Did The Rhythm Section deserve to set the grotesque record of having the worst opening weekend at the box office for any film to open in more than 3000 theaters? If we mean "deserve" in the sense of it being the worst film to open in more than 3000 theaters, or the one with the worst advertising campaign, then of course not - it's not even the worst film with the worst ad campaign of a film that opened during January, 2020.* But let me put it this way: if I am doing my job properly, you will not reach the end of this review with any desire to spend any amount of money to watch this film yourself.

The Rhythm Section is the sixth film made by Eon Productions outside of the James Bond franchise, the fifth since Eon's co-founder Albert R. Broccoli passed away, leaving control of the company to his daughter Barbara Broccoli and stepson Michael G. Wilson. It's also the first one of those six films that's openly derivative of the Bond pictures: while it's surely reductive to assume that this adaptation of the first book (of four) in Mark Burnell's Stephanie Patrick series was put into production specifically as a way for Eon to get a new "Lady Bond' franchise going, it would just as surely be deeply naïve to doubt that the idea never once crossed Broccoli and Wilson's minds.

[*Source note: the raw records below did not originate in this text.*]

Mg5Pt6Al (Immm)

The starting structure is a calculated one from the Alexandria database (agm006071787).

r2SCAN: meta-GGA DFT (our DFT code), gave the structure
PBEsol: plane-wave DFT (our DFT code), relaxed for itself
SevenNet-0: machine-learned potential, relaxed for itself

Computing times, on virtual CPUs of a shared AMD EPYC server
Method | k-points | One run
r2SCAN (our DFT code) | 8×8×8 | 2.4 min on 1 CPU
r2SCAN (VASP) | 8×8×8 | not given
PBEsol (our DFT code) | 8×8×8 | 1.9 min on 1 CPU
r2SCAN+SOC (our DFT code) | 8×8×8 | 2 min on 4 CPUs
OFR2 (VASP) | 8×8×8 | not given
HSE06 (our DFT code) | 8×8×8 | 1.9 min on 16 CPUs
SevenNet-0 | n/a | under 1 s on 1 CPU
One run is the wall time to compute the 12-atom cell from scratch, at fixed geometry with those k-points, plus any analysis of its bands, orbitals and charges, which differs between methods.

The density of states is a broadened average over interpolated bands, and can be 20% or more from the value at the Fermi level itself.

data_Mg5Pt6Al
_symmetry_space_group_name_H-M 'Immm'
_symmetry_Int_Tables_number 71
_cell_length_a 4.176
_cell_length_b 6.98
_cell_length_c 12.521
_cell_angle_alpha 90
_cell_angle_beta 90
_cell_angle_gamma 90
loop_
_atom_site_label
_atom_site_fract_x
_atom_site_fract_y
_atom_site_fract_z
Mg1 0 0 0
Mg2 0 0 0.3278
Mg3 0.5 0 0.1626
Al1 0 0.5 0
Pt1 0 0.2321 0.5
Pt2 0 0.2585 0.164

Property | r2SCAN | PBEsol | SevenNet-0
Formation energy (eV/atom) | −0.959 | −0.875 | −0.892
Volume per atom (Å³) | 15.21 | 15.10 | 15.68
Bulk modulus (GPa) | n/a | 148 | 129
Density of states within 0.4 eV of E_F (states/eV per atom) | 0.21 | 0.22 | n/a
Shear modulus (GPa) | n/a | 74 | 27
Debye temperature from elasticity (K) | n/a | 333 | 203
Highest phonon at Γ (cm⁻¹) | n/a | 349 | 311

It has no band gap in r2SCAN. It has none in HSE06 either. The force field EAM has no result, as it relaxes the parent to another structure.

At 0 K, PBEsol finds no imaginary vibration at the zone centre.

So yes, the focus here is one Stephanie Patrick, played by Blake Lively, whose career absolutely did not need this movie at this moment. Stephanie is last living member of her family, the one person who didn't make it onto a doomed flight a few years back: her parents, brother, and sister all died in a plane explosion that turns out to have been a targeted attack on a different passenger.  These days, Stephanie's plunge into the darkest depths of depression has left her a drug-addicted prostitute, and this is how she's found by independent journalist Keith Proctor (Raza Jeffrey). Without a clear goal of his own, Proctor tells her all of the above, including the identity of the man responsible for the bomb that killed her family, who just so happens to be studying at university right there in London. Stephanie goes to confront and kill him, but loses her nerve; she comes close enough, however, for the bomb-maker, Reza (Tawfeek Barhom) to go into lockdown mode, which among other things means killing Proctor. It does not mean destroying Proctor's records, however, which is how Stephanie is able to trace the journalist's source, an ex-MI6 agent code-named B, for Boyd (Jude Law). She finds B in Scotland, and convinces him to train her as a super-spy assassin, so that she can track down Reza, as well as the man who hired him, the mysterious U-17, and kill them both. B is a real asshole about this.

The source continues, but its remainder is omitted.